I'm not sure why you want to limit what an axiom can be to two types of statement. An axiom is any unproven mathematical assumption we make, so we can regard any well-formed mathematical assertion as an axiom. Whether a statement is good axiom is a different story. For instance, we should avoid assuming things if we can prove them from our other assumptions, we should try to make the things we assume well-motivated and consistent. (Perhaps even 'true' if we have a good sense of that, or better yet, 'self-evident', if that means anything).

Many axioms do, as you suggest, assert the existence of mathematical objects with certain properties. They may also assert uniqueness. For instance the parallel postulate asserts the existence of a unique line parallel to some give line, through some given point. Most of the axioms of set theory asset the existence of certain sets defined off of others.

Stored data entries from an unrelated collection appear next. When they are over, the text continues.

First-principles data

compound & symmetry & case & theory & mean in-plane tensile surface stress [N/m] \\
\hline
orthorhombic Fe$_5$Co (010) surface & Cmmm & outermost layer 2 Fe, subsurface FeCo & r²SCAN & 1.9 \\
UTe4Br5 & P-1 & (010) surface, ending in Br over Br, Br and Br & r²SCAN+rVV10 & 0.2 \\
trigonal lutetium trihydride (10-10) surface & - & outermost layer H, subsurface LuH$_2$ & r²SCAN & 0.2 \\
YFe2B2 & I4/mmm & (101) surface, ending in half a plane of Y over Fe & r²SCAN & 0.0 \\
tetragonal Ag$_3$AsSe$_4$ (001) surface & I-42m & outermost layer a half-occupied layer of Ag, subsurface 2 Se & r²SCAN+rVV10 & 0.5 \\
monoclinic Sr$_2$Cu$_2$ZrSe$_5$ (31-1) surface & C2/m & outermost layer Cu, subsurface SrSe & r²SCAN & 0.6 \\
CaNb2O6 & C2/m & (001) surface, ending in half a plane of Ca over O & r²SCAN & -0.9 \\
monoclinic Tl$_2$PbGeS$_4$ (100) surface & P2$_1$/c & outermost layer Tl, subsurface S & r²SCAN+rVV10 & 0.2 \\
rhombohedral MgIr$_3$Si$_7$ (0001) surface & R-3c & outermost layer a half-occupied layer of Mg, subsurface 3 Si & r²SCAN & 0.4 \\
orthorhombic Zr$_3$Cu$_4$Si$_4$ (121) surface & Immm & outermost layer Cu, subsurface Si & r²SCAN & 2.0 \\
TlSe-type In$_{0.5}$Ga$_{0.5}$Se (211) surface & I4/mcm & outermost layer InGa, subsurface Se & r²SCAN+rVV10 & -0.1 \\
trigonal La$_3$P$_2$Te (10-10) surface & P-3m1 & outermost layer La (out of LaP), subsurface P (out of LaP) and LaTe & r²SCAN+rVV10 & 0.4 \\
Sc4Pd2CuGa & R-3m & (11-20) surface, ending in Sc4Pd2CuGa over Sc4Pd2CuGa & r²SCAN & 1.7 \\
α-uranyl hydroxide (010) surface & - & outermost layer OH, subsurface O & r²SCAN+rVV10 & -0.7 \\
rhombohedral NaGdSe$_2$ (0001) surface & R-3m & outermost layer a half-occupied layer of Na, subsurface Se & r²SCAN+rVV10 & -0.4 \\
trigonal CsAu$_3$Se$_2$ (0001) surface & P-3m1 & outermost layer a half-occupied layer of Cs, subsurface Se & r²SCAN+rVV10 & 0.1 \\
[HSE06 on r²SCAN geometries] low-density a-InGaZnO4 model with ρ = 5.24 g·cm⁻³, O atom (neighbours Ga at 1.80 Å (which has 4 O), Zn at 1.93 Å (4 O), Zn at 1.93 Å (4 O); 2.57 Å from the defect) at an O vacancy holding one H (charge +1; as H on metal; the missing O was bonded to 1 Ga and 2 Zn; nearest metals Ga at 1.6 Å, Zn at 2.0 Å, Zn at 2.1 Å, Zn at 3.4 Å and Ga at 3.6 Å) (remark: such values missed their lab check; a learned potential made the glass): C_Q(¹⁷O) = 5.71 MHz, quadrupolar asymmetry = 0.48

Mn2 O24 P6 Ti3 W1 (R3, No. 146) was studied in r2SCAN+U, where its μ$_{0M}$ equals 0.10 T.
Within r2SCAN+U+rVV10, MnF$_3$·3H$_2$O (P2$_1$/c, No. 14) is found to have a μ$_{0M}$ of 0.38 T.
Within r2SCAN, intermetallic Sc$_5$Co$_4$Cu (P4/mmm, No. 123) is found to have a μ$_{0M}$ of 0.11 T and a spin polarisation at the Fermi level of 21 %.
LiBaCrF6 (P21/c) was studied in r2SCAN+U, where its μ$_{0M}$ equals 0.29 T.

Simulation summary

At the DFT (r2SCAN) level, SrAg8In3 (space group R3m, #160) shows an absorption cross section per unit volume of a small sphere in water from 400 to 700 nm of 19 μm²/μm³ and an absorption cross section per unit volume of a small sphere in water from 700 to 1350 nm of 3.4 μm²/μm³.
According to DFT (r2SCAN), PdCuAu5 (space group Cmmm, #65) has an absorption cross section per unit volume of a small sphere in water from 400 to 700 nm of 25 μm²/μm³ and an absorption cross section per unit volume of a small sphere in water from 700 to 1350 nm of 4.9 μm²/μm³.
According to DFT (r2SCAN), Pd8Au (space group I4/mmm, #139) has an absorption cross section per unit volume of a small sphere in water from 400 to 700 nm of 16 μm²/μm³ and an absorption cross section per unit volume of a small sphere in water from 700 to 1350 nm of 3.2 μm²/μm³.
At the DFT (r2SCAN) level, ScPd8Sb2 (space group Immm, #71) shows an absorption cross section per unit volume of a small sphere in water from 400 to 700 nm of 16 μm²/μm³ and an absorption cross section per unit volume of a small sphere in water from 700 to 1350 nm of 5.0 μm²/μm³.
At the DFT (r2SCAN) level, BaCaSn4 (space group F-43m) shows an absorption cross section per unit volume of a small sphere in water from 400 to 700 nm of 21 μm²/μm³ and an absorption cross section per unit volume of a small sphere in water from 700 to 1350 nm of 2.3 μm²/μm³.
According to DFT (r2SCAN), Hf2AuGa3 (space group Cm) has an absorption cross section per unit volume of a small sphere in water from 400 to 700 nm of 12 μm²/μm³ and an absorption cross section per unit volume of a small sphere in water from 700 to 1350 nm of 5.5 μm²/μm³.
At the DFT (r2SCAN) level, Hg (space group Im-3m, #229) shows an absorption cross section per unit volume of a small sphere in water from 400 to 700 nm of 8.9 μm²/μm³ and an absorption cross section per unit volume of a small sphere in water from 700 to 1350 nm of 6.6 μm²/μm³.
At the DFT (r2SCAN) level, Pd4InBi (space group C2/m, #12) shows an absorption cross section per unit volume of a small sphere in water from 400 to 700 nm of 23 μm²/μm³ and an absorption cross section per unit volume of a small sphere in water from 700 to 1350 nm of 4.4 μm²/μm³.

Task: estimate the r²SCAN result for MgSi24Ta11 (space group C2, monoclinic).
Answer: total magnetic moment per atom 0.0 μB/atom

Q: What does r²SCAN+rVV10 give for ScTa3O9 (space group C2/c)?
A: The total magnetic moment per atom is 0.0 μB/atom.

Task: estimate the r²SCAN result for MnCo5 (space group P-62m).
Answer: total magnetic moment per atom 2.1 μB/atom

Q: What does r²SCAN give for B8P8RuSi15 (space group C2, monoclinic)?
A: The total magnetic moment per atom is 0.0 μB/atom.

Task: estimate the HSE result for La2Ni2O5 (space group C2/c, monoclinic).
Answer: total magnetic moment per atom 0.0 μB/atom

Task: estimate the HSE result for CrF4Sr (space group I4/mcm, tetragonal) (remark: the magnetic order is undecided).
Answer: total magnetic moment per atom 0.7 μB/atom

Q: What does r²SCAN+rVV10 give for Cs2Si2Se5 (space group C2/c)?
A: The total magnetic moment per atom is 0.0 μB/atom.

Task: estimate the r²SCAN result for AgCu4Tm (space group F-43m, cubic) (remark: 4f moments left out).
Answer: total magnetic moment per atom 0.0 μB/atom

Q: What does r²SCAN+rVV10 give for Ag2KTe2 (space group I4/mmm, tetragonal)?
A: The total magnetic moment per atom is 0.0 μB/atom.

Task: estimate the r²SCAN result for IrTiZr (space group I4mm, tetragonal).
Answer: total magnetic moment per atom 0.0 μB/atom

Q: What does r²SCAN+rVV10 give for Au6Rb3Se5Tl (space group P31m, trigonal)?
A: The total magnetic moment per atom is 0.0 μB/atom.

Q: What does r²SCAN give for AsSi31Ti16 (space group C2, monoclinic)?
A: The total magnetic moment per atom is 0.0 μB/atom.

And yes, some axioms do define how our function and relation symbols behave. For instance a lot of the axioms of Peano arithmetic exist to tell us how addition and multiplication behave, and the axioms of an ordered field tell us the properties of the ordering relation, addition, multiplication, zero, one, etc.

Note that we embed arithmetic or algebraic structures into set theory, we no longer have these operations as primitive symbols that are talked about by our axioms. Rather, we define them in terms of our set language's membership relation $\in.$ Here we use the axioms to prove such definitions are sensible: for instance we will prove, not assume that for any $x$ and $y$ there is a unique $z$ such that $x+y=z,$ where now "$x+y=z$" is an abbreviation for a relation between sets $x$, $y$, and $z$ that represent natural numbers, and this relation is defined in the language of set theory.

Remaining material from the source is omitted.